- The Pennsylvania Public Utilities Commission (PUC) is continuing to investigate how the state can employ alternative rate designs, opening a comment period on how to implement a new law addressing the issue, as well as on its own, related policy statement.
- In June, Gov. Tom Wolf, D, signed legislation allowing utilities to rethink how they earn revenues as part of the state's efforts at electric grid modernization. On Thursday, the PUC approved a tentative implementation order for the law, Act 58, and and will take comments for 30 days after the order is published.
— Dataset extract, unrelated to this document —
0.6736], ["O", 0.3564, 0.1328, 0.6147], ["Sc", 0.5021, 0.6428, 0.7379], ["O", 0.2244, 0.012, 0.5397], ["O", 0.4217, 0.502, 0.7168], ["Sc", 0.8845, 0.6428, 0.5018], ["Sc", 0.997, 0.8017, 0.9071], ["O", 0.7899, 0.1286, 0.7131], ["O", 0.3073, 0.8221, 0.4837], ["O", 0.9316, 0.4136, 0.9704], ["Ca", 0.905, 0.5032, 0.6711], ["Sc", 0.4566, 0.0538, 0.9302], ["O", 0.0792, 0.2596, 0.5703], ["O", 0.8332, 0.0463, 0.7907], ["O", 0.9048, 0.5916, 0.7281], ["Sc", 0.6485, 0.4403, 0.8064], ["Ca", 0.0765, 0.1199, 0.527], ["Sc", 0.3766, 0.047, 0.5625], ["Sc", 0.1088, 0.7862, 0.7722], ["O", 0.476, 0.3794, 0.8064], ["O", 0.2363, 0.6211, 0.6602], ["Sc", 0.4164, 0.5224, 0.5723], ["Sc", 0.1187, 0.6199, 0.8497], ["Sc", 0.0854, 0.2236, 0.7865], ["O", 0.6255, 0.4027, 0.4779], ["O", 0.3868, 0.6018, 0.5144], ["Sc", 0.7422, 0.7217, 0.933], ["O", 0.9558, 0.9998, 0.4957], ["O", 0.1721, 0.4447, 0.7259], ["Sc", 0.6319, 0.553, 0.5173], ["Sc", 0.2443, 0.7737, 0.9463], ["O", 0.5207, 0.8019, 0.6317], ["Ca", 0.3506, 0.3356, 0.7484], ["O", 0.0006, 0.1505, 0.7387], ["Sc", 0.2774, 0.4673, 0.5024], ["O", 0.3643, 0.6598, 0.9283], ["Ca", 0.4614, 0.411, 0.6613], ["Sc", 0.4728, 0.772, 0.9036], ["O", 0.4736, 0.9163, 0.5525], ["Ca", 0.762, 0.197, 0.6527], ["O", 0.4011, 0.2574, 0.6902], ["O", 0.5641, 0.4539, 0.5549], ["O", 0.9368, 0.7563, 0.54], ["O", 0.7687, 0.3144, 0.7869], ["O", 0.5827, 0.5834, 0.7863], ["O", 0.0053, 0.67, 0.8028], ["Sc", 0.89, 0.0083, 0.7378], ["O", 0.9151, 0.7239, 0.9506], ["Sc", 0.8499, 0.887, 0.517], ["O", 0.2063, 0.2011, 0.7336], ["Sc", 0.863, 0.6904, 0.8352], ["Sc", 0.1931, 0.5453, 0.6117], ["Sc", 0.1352, 0.0626, 0.9291], ["O", 0.2013, 0.7598, 0.8218], ["Ca", 0.8546, 0.6673, 0.5914], ["Sc", 0.9435, 0.0391, 0.8365], ["O", 0.5123, 0.8012, 0.7712], ["O", 0.149, 0.2536, 0.654], ["Sc", 0.005, 0.3078, 0.6212], ["O", 0.5796, 0.7055, 0.5429], ["Sc", 0.7215, 0.4669, 0.8834], ["O", 0.7556, 0.5454, 0.936], ["Sc", 0.2805, 0.995, 0.4865], ["O", 0.4707, 0.2278, 0.9417], ["O", 0.4574, 0.7238, 0.8463], ["Ca", 0.4946, 0.2913, 0.5139], ["O", 0.0309, 0.4759, 0.6179], ["O", 0.7068, 0.9358, 0.5414], ["Sc", 0.1649, 0.0223, 0.7431], ["Sc", 0.0383, 0.5345, 0.7605], ["O", 0.0648, 0.1599, 0.9637], ["O", 0.3575, 0.3662, 0.885], ["O", 0.9082, 0.8696, 0.8605], ["Ca", 0.0322, 0.417, 0.5382], ["O", 0.6308, 0.9099, 0.8282], ["O", 0.2698, 0.006, 0.6954], ["O", 0.0336, 0.9157, 0.7448], ["O", 0.6179, 0.1333, 0.4685], ["O", 0.4044, 0.0863, 0.5025], ["O", 0.3528, 0.8522, 0.9855], ["O", 0.4088, 0.1325, 0.8754], ["O", 0.5269, 0.9675, 0.7137], ["Sc", 0.2419, 0.1137, 0.8452], ["Sc", 0.6401, 0.6604, 0.6456], ["O", 0.2923, 0.0811, 0.9515], ["Sc", 0.7332, 0.9232, 0.8778], ["Sc", 0.2281, 0.8701, 0.8651], ["O", 0.765, 0.5537, 0.6333], ["O", 0.1035, 0.8897, 0.9479], ["Sc", 0.495, 0.282, 0.8538], ["O", 0.7168, 0.7387, 0.8751], ["Ca", 0.6448, 0.9561, 0.7632], ["Sc", 0.1952, 0.3735, 0.8561], ["O", 0.6651, 0.3164, 0.8574], ["O", 0.3197, 0.4409, 0.6149], ["O", 0.1521, 0.74, 0.8944], ["Sc", 0.9691, 0.5012, 0.9183], ["Sc", 0.6052, 0.8346, 0.5798], ["O", 0.3779, 0.379, 0.4611], ["Sc", 0.5779, 0.0227, 0.5179], ["O", 0.173, 0.5284, 0.5492], ["O", 0.5752, 0.5126, 0.859], ["Sc", 0.914, 0.3838, 0.8259], ["O", 0.1283, 0.0673, 0.8008], ["O", 0.3519, 0.3756, 0.5422], ["O", 0.5018, 0.5758, 0.6279], ["O", 0.7634, 0.7399, 0.7907], ["O", 0.7661, 0.8961, 0.9366], ["Sc", 0.4327, 0.548, 0.8241], ["O", 0.1233, 0.9992, 0.8731], ["O", 0.7301, 0.7791, 0.6159], ["O", 0.6507, 0.6744, 0.704], ["O", 0.8517, 0.292, 0.6055], ["O", 0.528, 0.1445, 0.5595], ["Ca", 0.2232, 0.7013, 0.5315], ["O", 0.8073, 0.7756, 0.4772], ["O", 0.1362, 0.6588, 0.7406], ["O", 0.6458, 0.0615, 0.6325], ["O", 0.3419, 0.9558, 0.8302], ["O", 0.5522, 0.9494, 0.8973], ["O", 0.9601, 0.2172, 0.8274], ["O", 0.5732, 0.1424, 0.8209], ["Sc", 0.0946, 0.3036, 0.7073], ["Sc", 0.2982, 0.5165, 0.9113], ["Sc", 0.3121, 0.2642, 0.9295], ["O", 0.1485, 0.3607, 0.4837], ["O", 0.9294, 0.3208, 0.6844], ["O", 0.7912, 0.5185, 0.8298], ["O", 0.5825, 0.6421, 0.4643], ["Sc", 0.3596, 0.7887, 0.7972], ["Ca", 0.7096, 0.4104, 0.595], ["Sc", 0.3855, 0.8953, 0.715], ["Sc", 0.7892, 0.7151, 0.7351], ["O", 0.2338, 0.263, 0.8146], ["O", 0.1562, 0.6508, 0.9779], ["Sc", 0.6125, 0.7405, 0.818], ["O", 0.1617, 0.1047, 0.4641], ["O", 0.5812, 0.7399, 0.95], ["O", 0.5774, 0.0646, 0.9742], ["O", 0.3406, 0.8745, 0.9079], ["O", 0.7849, 0.8794, 0.7212], ["O", 0.2888, 0.4114, 0.9582], ["Sc", 0.4782, 0.7554, 0.5002], ["O", 0.1294, 0.4841, 0.9014], ["O", 0.2625, 0.8786, 0.7581], ["Sc", 0.866, 0.2574, 0.7383], ["O", 0.9903, 0.3607, 0.7621], ["O", 0.802, 0.074, 0.8658], ["Sc", 0.5318, 0.1638, 0.6184], ["O", 0.3103, 0.6652, 0.589], ["O", 0.9508, 0.5005, 0.4874], ["O", 0.0695, 0.4598, 0.8238], ["O", 0.3617, 0.6301, 0.7766], ["Sc", 0.7344, 0.1806, 0.8261], ["Ca", 0.2576, 0.2852, 0.5902], ["Sc", 0.4971, 0.0076, 0.8449], ["O", 0.6056, 0.3024, 0.634], ["O", 0.1717, 0.6091, 0.468], ["Sc", 0.3877, 0.6973, 0.6399], ["O", 0.9617, 0.6407, 0.8806], ["O", 0.7846, 0.5672, 0.5395], ["O", 0.5397, 0.8997, 0.4762], ["Ca", 0.651, 0.915, 0.67], ["O", 0.3921, 0.7311, 0.7001], ["O", 0.1901, 0.2126, 0.8908], ["O", 0.8867, 0.4039, 0.8838]]}, "definitions": "The barrier for holes is the channel's valence edge less the insulator's, and that for electrons is the insulator's conduction edge less the channel's. By our own rule, the glass's valence edge passes over one filled level for every 20 anions, which in oxides usually puts it 0.2 to 0.7 eV under the highest, and with nitrogen can put it further. Its conduction edge passes over up to as many empty levels that are spread over fewer than ten atoms.", "run_times": ["r²SCAN and HSE06 on the channel's crystal in our DFT code (8 atoms): 118 s on 16 vCPUs (AMD EPYC).", "melt, quench and vibrations of the glass with PET-MAD, 6 runs (108 atoms): 1,023 to 1,347 s each on 4 vCPUs (Intel Xeon).", "r²SCAN relaxation of the glass in our DFT code, 6 runs (108 atoms): 122 to 393 s each on 16 vCPUs (Intel Xeon).", "levels of the glass in our DFT code, once with HSE06 and twice with dielectric-dependent PBE0, 6 runs (108 atoms): 282 to 488 s each on 16 vCPUs (AMD EPYC, Intel Xeon).", "melt and quench of the insulator on the channel with PET-MAD, 10 runs (256 atoms): 795 to 1,354 s each on 16 vCPUs (Intel Xeon).", "r²SCAN relaxation of the stack in our DFT code, 10 runs (256 atoms): 349 to 762 s each on 16 vCPUs (Intel Xeon)."]}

- At the same time, regulators have extended the comment period on a proposed policy statement from May that calls for utilities to "explore alternative ratemaking methodologies" in distribution base rate cases. The comment period in that docket was extended until Oct. 22 after Wolf signed Act 58.
States are increasingly looking at new ways to set the prices that customers pay to utilities. Implementation of Pennsylvania's Act 58 allows utilities to seek approval of alternative rates and mechanisms including decoupling, performance-based rates, formula rates, multiyear rate plans or a combination of these alternatives.
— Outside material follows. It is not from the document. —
kin, so their agreement shows little. Gases are ideal, with their translation, rigid rotation, symmetry number and spin. Vibrations from the clean face are r²SCAN+rVV10's harmonic ones for the same state without the inhibitor, so they leave out any entropy that crowding takes. Estimated vibrations come from a rule of ours, which turns a gas's rigid motions into soft vibrations and is fitted to calculated ones, so their prefactors are only typical ones. On 919 calculated states, most of them outside that fit, it misses the free energy's thermal part by 12% on average (about 13-fold in a rate at 280 °C), and by far more with bulky ligands, so it's shifted to match a like calculated state where there is one. Every site is taken to cover 0.2 nm², to match the calculated one, to ignore its neighbours and to trap each molecule that strikes it while it's empty. Desorption follows from that by detailed balance. “At once” marks a constant over kT/h, about 10¹³ s⁻¹, where this theory fails and no spread is given. A reaction's rate is how fast an unreacted site is converted for good, if that were its only reaction. A product can fall back until its by-product leaves, or until a further step uses it up, which is assumed to take a second. Only the time that a site spends unreacted is counted, so a rate can exceed that step's. The rate includes the wait for a molecule, so it can't exceed the collisions, and methods that all reach that limit may still differ on the barrier. Tunnelling, other conformers and a weakly bound molecule's free gliding are left out, so the spread isn't the whole error. These are single steps on an ideal face, and not rates of growth."}, "known_errors": ["This method's transition states missed our check against measurements: r²SCAN+rVV10 put 18 of 19, mostly of small molecules on silicon and metals, lower against the gas than experiments do, and was off by 0.38 eV on average (76% of their mean size, or 3.7 decades in a rate at 250 °C), and rev-vdW-DF2 by 0.30 eV (59%). A second check judged r²SCAN+rVV10's mean errors by pass marks that we fixed beforehand. Its measurements are mostly of small molecules, and its desorptions mostly of weakly bound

In the tentative implementation order issued on Thursday, regulators propose for utilities to bring alternative ratemaking proposals to the commission within the confines of a utility base rate case which "includes an in-depth examination of the utility's financial status and operations."
The PUC also said it interpreted the law to allow subsequent changes or adjustments to a previously approved alternative rate mechanism through a Section 1308 proceeding, relating to voluntary changes in rates.
Regarding the PUC's May policy statement, initial comments filed Aug. 16 by a group of large consumers raised fears that alternative rates could mean higher bills for customers.
Industrial Energy Consumers of Pennsylvania (IECPA) told the PUC it continues to have "significant concerns regarding utilities' potential use of alternative ratemaking mechanisms", particularly to the degree that these mechanisms may implicate higher rates for consumers or may result in rates that are not reasonably connected to the utilities' cost to serve.
The group also recommended regulators consider models used in other states for guidance.
IECPA called on the commission to "implement a deliberate approach" for utilities to introduce new rate structures, and pointed regulators to consider Minnesota's proposed Performance Incentive Mechanism Design Process to develop alternative ratemaking mechanisms.